Rhyming Quintains of Iambic Tetrameter
This poem has a pretty complicated form. We'll start with the (relatively) simple stuff. The poem consists of four stanzas with five lines each. These are called quintains. And in each quintain, the rhyme scheme is ABAAB. For example, take the first stanza:
Two roads diverged in a yellow wood, (A)
And sorry I could not travel both (B)
And be one traveler, long I stood (A)
And looked down one as far as I could (A)
To where it bent in the undergrowth; (B)
The rhythm of the poem is a bit trickier. It is basically iambic, which means that there is one unstressed syllable followed by a stressed syllable (da DUM). There are many variations in this poem, most of which are anapestic, which means that there are two unstressed syllables followed by a stressed syllable (da da DUM).
The most common use of iambs in poetry is in pentameter, which means that there are five "feet," or units of stressed and unstressed syllables, in the poem. But this poem is in iambic tetrameter, which means that there are only four feet (tetra = four). If you read the poem aloud, you should be able to hear four distinct beats per line. It will sound roughly like this: da DUM da DUM da DUM da DUM.
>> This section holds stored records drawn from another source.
Crystal, Functional, Formation energy relative to the atom in crystalline Si [eV], Energy change in the hop [eV]
"Si hop via Si0–Si2+–O at the (001) Si/SiO2 interface (model B, strain ε = +7.0%, entry 46, d_Si–Si = 2.34 Å, θ_Si–O–Si = 150°)", hybrid DFT (HSE06), 3.09, 0.190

DFT results

Task: estimate the TPSS result for Zr2Ni8AgGa (R3m) (-3% biaxial strain in the (0001) plane).
Answer: DOS within ~0.4 eV of E_F 0.737 states/eV per atom

Q: What does DFT (LDA) give for Ni5Cu3In4 (P3m1) (-1% uniaxial strain along [0001])?
A: The DOS within ~0.4 eV of E_F is 0.541 states/eV per atom.

Q: What does DFT-PBE give for Ga4C (R-3m) (-0.5% biaxial strain in the (0001) plane)?
A: The DOS within ~0.4 eV of E_F is 0.287 states/eV per atom, the E_strain is 0.368 meV/atom and the direction-averaged in-plane stress σ_ip (positive for tension) is -0.478 GPa.

Q: What does PBE+D3(BJ) give for PtSSe (C2)?
A: The DOS within ~0.4 eV of E_F is 0.187 states/eV per atom and the relative energy vs. P3m1 ordering is 0.476 meV/atom.

Q: What does DFT (LDA) give for ordered Ga₀.₅Al₀.₅BN₂ (P3m1)?
A: The DOS within ~0.4 eV of E_F is 0.271 states/eV per atom.

Q: What does DFT-PBEsol give for Co3NiSi8 (Pm-3m)?
A: The DOS within ~0.4 eV of E_F is 0.293 states/eV per atom.

Q: What does r²SCAN+rVV10 give for NbO₂ (C2/m) ((100) plane strained biaxially by +1.2%)?
A: The DOS within ~0.4 eV of E_F is 0.265 states/eV per atom.

Task: estimate the RPBE result for MoWC (Pnc2).
Answer: DOS within ~0.4 eV of E_F 0.534 states/eV per atom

DFT results

gaseous Zn(OtBu) (name: (tert-butoxo)zinc) was studied in ωB97M-V//ωB97X-D3(BJ) (remark: the ion is at best metastable), where its ΔE_relax (cation, neutral geometry → cation geometry) equals -0.16 eV.
gaseous HfCl2I (name: dichloroiodohafnium) was studied in ωB97M-V//ωB97X-D3(BJ), where its ΔE_relax (cation, neutral geometry → cation geometry) equals -0.19 eV and its anion relaxation energy (E_relaxed − E_neutral geometry) equals -0.06 eV.
gaseous Sb(OEt) (name: ethoxoantimony) was studied in ωB97M-V//ωB97X-D3(BJ), where its ΔE_relax (cation, neutral geometry → cation geometry) equals -0.20 eV and its anion relaxation energy (E_relaxed − E_neutral geometry) equals -0.10 eV.
Within ωB97M-V//ωB97X-D3(BJ), gaseous Hthd (name: 2,2,6,6-tetramethyl-3,5-heptanedione (enol)) is found to have a ΔE_relax (cation, neutral geometry → cation geometry) of -0.32 eV.
Within ωB97M-V//ωB97X-D3(BJ), gaseous B(SiH3) (name: (silyl)boron) (remark: a structure keeps a stray imaginary mode) is found to have a ΔE_relax (cation, neutral geometry → cation geometry) of -0.25 eV and an anion relaxation energy (E_relaxed − E_neutral geometry) of -0.16 eV.
gaseous ZrCl(OH)3 (name: chlorotrihydroxozirconium) was studied in ωB97M-V//ωB97X-D3(BJ) (remark: a structure keeps a stray imaginary mode), where its ΔE_relax (cation, neutral geometry → cation geometry) equals -0.68 eV.
gaseous AlMe2(dmp) (name: (3-dimethylaminopropyl)dimethylaluminium) was studied in ωB97M-V//ωB97X-D3(BJ), where its ΔE_relax (cation, neutral geometry → cation geometry) equals -1.01 eV.
Within ωB97M-V//ωB97X-D3(BJ), gaseous RuF2(OH) (name: difluoro(hydroxo)ruthenium) is found to have a ΔE_relax (cation, neutral geometry → cation geometry) of -0.68 eV.
Within ωB97M-V//ωB97X-D3(BJ), gaseous SiMe3Cl (name: chlorotrimethylsilane) is found to have a ΔE_relax (cation, neutral geometry → cation geometry) of -0.72 eV.
gaseous NiCl2(PH3) (name: dichloro(phosphine)nickel) was studied in ωB97M-V//ωB97X-D3(BJ) (remark: spin-contaminated), where its ΔE_relax (cation, neutral geometry → cation geometry) equals -0.62 eV.
gaseous Ti(OtBu)2 (name: bis(tert-butoxo)titanium) was studied in ωB97M-V//ωB97X-D3(BJ), where its ΔE_relax (cation, neutral geometry → cation geometry) equals -0.26 eV and its anion relaxation energy (E_relaxed − E_neutral geometry) equals -0.05 eV.
gaseous Ni(iPr-amd) (name: (N,N'-diisopropylacetamidinato)nickel) was studied in ωB97M-V//ωB97X-D3(BJ), where its ΔE_relax (cation, neutral geometry → cation geometry) equals -0.19 eV.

First-principles data

- RuCrO4 [Cmmm], (100)-oriented surface, 12.6 Å thick film: DFT (PBEsol) (remark: doubtful) surface energy 1.24 J m⁻²
- CaMgPd2Si2 [P-3m1]: DFT (PBEsol) D(E) averaged from about 0.4 eV below to about 0.4 eV above E_F 0.415 states/eV per atom
- Ti3SiO [Cmcm], substitutional F impurity at the O site (FO), 1 in every 6 substituted: HSE06 hybrid DFT D(E) averaged from about 0.4 eV below to about 0.4 eV above E_F 0.328 states/eV per atom
- mitrofanovite Pt3Te4 [R-3m], Al substituting for Pt (next to 3 Pt and 3 Te), 1 in 12: MS-PBEl (remark: doubtful: it includes the strain energy of another functional's geometry) substitution energy 0.45 eV
- Li10CuAgO8 [C2/m]: DFT (PBEsol) bulk modulus K 82 GPa
- In4Al4P7As [Pm], substitutional Ge impurity at the In site (GeIn) (site 3 of 4), 1 in every 8 substituted: vdW-DF-cx (remark: doubtful: it includes the strain energy of another functional's geometry) substitution energy 0.98 eV
- MgY2Sc [P4mm], (110)-oriented surface, 7.4 Å thick film: HSE06 hybrid DFT (remark: doubtful: it includes the strain energy of another functional's geometry) surface energy 1.03 J m⁻²
- Ag2Cu3 [R-3m], (0001) surface, 10.7 Å film: MS-PBEl D(E) averaged from about 0.2 eV below to about 0.2 eV above E_F 0.292 states/eV per atom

compound	space group	functional	average electron effective mass [m_e]
thallium carbodiimide (Tl2CN2)	P-1	r2SCAN+rVV10	0.71
FrCuCoS2	I-4m2	r2SCAN meta-GGA	1.10
stannous pyrophosphate (Sn2P2O7)	C2/c	r2SCAN+rVV10	2.40
FrLi2I3	P-4m2	r2SCAN+rVV10	0.33
lithium tantalate (LiTaO3)	C2/m	r2SCAN meta-GGA	2.70
YMnF5	C2/c	r2SCAN+U	0.65
Fr3(B12H12)Br	R-3m	r2SCAN meta-GGA	0.40
C5H9NO3S	P-1	r2SCAN+rVV10	5.00
C13H11N3O	P-1	r2SCAN+rVV10	4.60
C14H26N4O8S	P1	r2SCAN+rVV10	9.40
C3H8MnN2O6	Pna21	r2SCAN+U+rVV10	6.90
K3Nd2ErO6	C2/m	r2SCAN meta-GGA	0.72
Cs3Ac2NpTe6	C2/m	r2SCAN+rVV10	0.54
Ba4TiN4	P-1	r2SCAN meta-GGA	0.91
SrPb2CrF8	P-1	r2SCAN+U	0.84
C3H8N2O6Zn	P212121	r2SCAN+rVV10	6.00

First-principles data

Hf1 S3 Se3 Ti1 Zr1 (space group Cm, monoclinic) by r2SCAN+D3(BJ) → enthalpy of formation -1.62 eV/atom
La1 N2 Zr1 (space group R-3m, rhombohedral) by GGA-PBEsol → DOS near EF (about ±0.2 eV) 0.267 states/eV per atom, mean magnitude of the group velocity on the Fermi surface 7.417 10⁵ m/s
Bi2 Ge1 Se2 Te2 (space group R-3m, rhombohedral), under 2 GPa by BLYP → DOS near EF (about ±0.2 eV) 0.429 states/eV per atom
Pd2 S3 (space group R-3m, rhombohedral) by r2SCAN+rVV10 → crystal density 6.246 g/cc, avg. NN distance rNN 2.404 Å, a 3.534 Å, lattice parameter c 22.79 Å, avg. 1NN shell distance (S site) 2.467 Å
Ge5 Ti4 V2 (space group Ibam, orthorhombic) by r²SCAN → enthalpy of formation -0.65 eV/atom
Cs2 Li2 O4 Rh1 (space group Immm, orthorhombic), biaxially strained by +3% in the (001) plane by GGA-PBEsol → DOS near EF (about ±0.2 eV) 0.378 states/eV per atom, degree of spin polarisation around EF -90.09 %, highest spin magnetic moment among all atomic sites 0.538 μB, mean in-plane normal stress in the tension-positive convention 3.889 GPa
Cu1 Sc1 Te2 (space group P-4m2, tetragonal) by r2SCAN+D3(BJ) → calculated lowest direct band-gap energy E_dir 2.119 eV
CuZnAs (space group P63mc) by WC → mean atomic volume 17.6 A^3/atom
Bi2 Sb2 Se3 (space group R-3m, rhombohedral) by PET-OMAD-S+D3(BJ) (machine-learned potential) → K0 46 GPa
As4 Cd2 In1 V1 (space group I-4, tetragonal), biaxially strained by +0.75% in the (001) plane by TM → DOS near EF (about ±0.2 eV) 0.119 states/eV per atom
C2 Pd2 Pt1 (space group C2, monoclinic), biaxially strained by -3% in the (010) plane by GGA-PBEsol → DOS near EF (about ±0.2 eV) 0.405 states/eV per atom, energy difference ΔE with respect to the unstrained lattice 13.65 meV atom⁻¹, mean in-plane normal stress in the tension-positive convention -6.429 GPa
Cd5ZnS3Te3 (space group Cm) by GGA-PBEsol → mean atomic volume 27.8 A^3/atom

Computed values

B3LYP-D4/C-PCM predicts that the intermediate in the aqueous cleavage of the Si-H bond of SiH(SiH3)2-H (a cluster model of silicon) by F⁻ (4 further explicit waters, etchant at 1 mol/L, associative path; at this point: adduct) has an internuclear distance of the scissile Si–H bond to the leaving group of 1.574 Å, a length of the new Si-F bond of 1.904 Å and a new bond–leaving group bond angle of 179 °.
| formula | space group | system | theory | result |
|---|---|---|---|---|
| TaSi2C3 | No. 156 | +1% biaxial strain in the (0001) plane | DFT-PBEsol | calculated electronic band gap 0.00 eV |
| Nb2VRu3Si3 | No. 38 | - | optB88-vdW | N(E) within ~0.2 eV of EF 0.826 states/eV per atom |
| Mo2Ni | No. 164 | - | DFT-PBEsol | ρλ figure of merit for basal-plane transport 4.759 10⁻¹⁶ Ω m²; ρ0 × λ (∥ c) 12.75 10⁻¹⁶ Ω m² |
| BiSb | No. 123 | started as Pm | PET-OMat-S (machine-learned potential) | ΔE relative to P4/mmm 0.00 meV atom⁻¹ |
DFT results

Ba3Sc2Cu2O5S2 (space group I4/mmm) (-2.25% [001] uniaxial strain) was studied in evGW@r²SCAN, where its calculated band-gap energy equals 3.17 eV. In the lab, unstrained Ba3Sc2Cu2O5S2 (I4/mmm) shows a band gap of 3.24 eV (powder, diffuse reflectance).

Simulation summary

formula  symmetry  method  remark  energy of mixing from CdIn2O4 and CdAl2O4 in the Fd-3m structure [meV/atom]
CdAlInO4  Imma  DFT-PBEsol  doubtful: it includes the strain energy of another functional's geometry  30.14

DFT results

We ran DFT (PBEsol) on TiVO4 (I-4m2) (-2.4% biaxial strain in the (110) plane) and found that its net magnetic moment μ is 0.1 μB per atom.
When FeNiC2O6 (R-3) is calculated with DFT (PBE) (remark: not the ground state), the net magnetic moment μ is 0.2 μB per atom.
When Ni3Fe (Cu3Au type, Pm-3m) is measured, the saturation moment per atom is 1.2 μB (ordered, approximate). We ran DFT (PBEsol) on the Ni-Fe compound Ni3Fe (P-6m2) and found that its net magnetic moment μ is 1.1 μB per atom.
We ran DFT-LDA on the Ni-Ga-Al compound Ni9GaAl2 (P4/mmm) (+3% strain applied along the [100] axis) and found that its net magnetic moment μ is 0.1 μB per atom.
We ran revPBE on Ru5Co3Ni2 (Cmmm) and found that its net magnetic moment μ is 0.4 μB per atom.
When the Er-Ta compound ErTa (P-6m2) is calculated with PBEsol+U, the net magnetic moment μ is 1.5 μB per atom.
We ran DFT-LDA on CoAgAl2 (P4/mmm) (-3.6% biaxial strain in the (001) plane, other dimensions held) and found that its net magnetic moment μ is 0.0 μB per atom.
When the Pd-Ni compound PdNi (Pmmn) (ferromagnetic (010) planes stacked antiferromagnetically) is calculated with revPBE, the net magnetic moment μ is 0.0 μB per atom.
When copper cadmium tin oxide (Cu2CdSnO4) (P-3m1) is calculated with DFT (r2SCAN), the net magnetic moment μ is 0.1 μB per atom.
We ran BLYP on Fe4STe3 (Pmm2) (-1% equibiaxial strain in (100)) (remark: doubtful: it relaxed to a cell whose proportions differ from the given one's by over 8%) and found that its net magnetic moment μ is 1.3 μB per atom.
We ran DFT (PBEsol) on titanium niobium selenide (Ti3NbSe8) (Pm-3m) (pressurized to 4.5 GPa) (remark: doubtful) and found that its net magnetic moment μ is 0.2 μB per atom.
We ran PBE+D3(BJ) on TiPS3 (R-3) (+2% equibiaxial strain in (0001)) and found that its net magnetic moment μ is 0.1 μB per atom.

Let's look at the first line as an example. Stressed syllables are in bold and italic.
Two roads | diverged | in a yell|ow wood
Each of the four feet in this line is iambic except for the third, because both "in" and "a" are unstressed syllables, making it an anapest.
So this poem has a rhythm and rhyme scheme, but they depart a little from the norm, just like the speaker of this poem, who chooses his own path.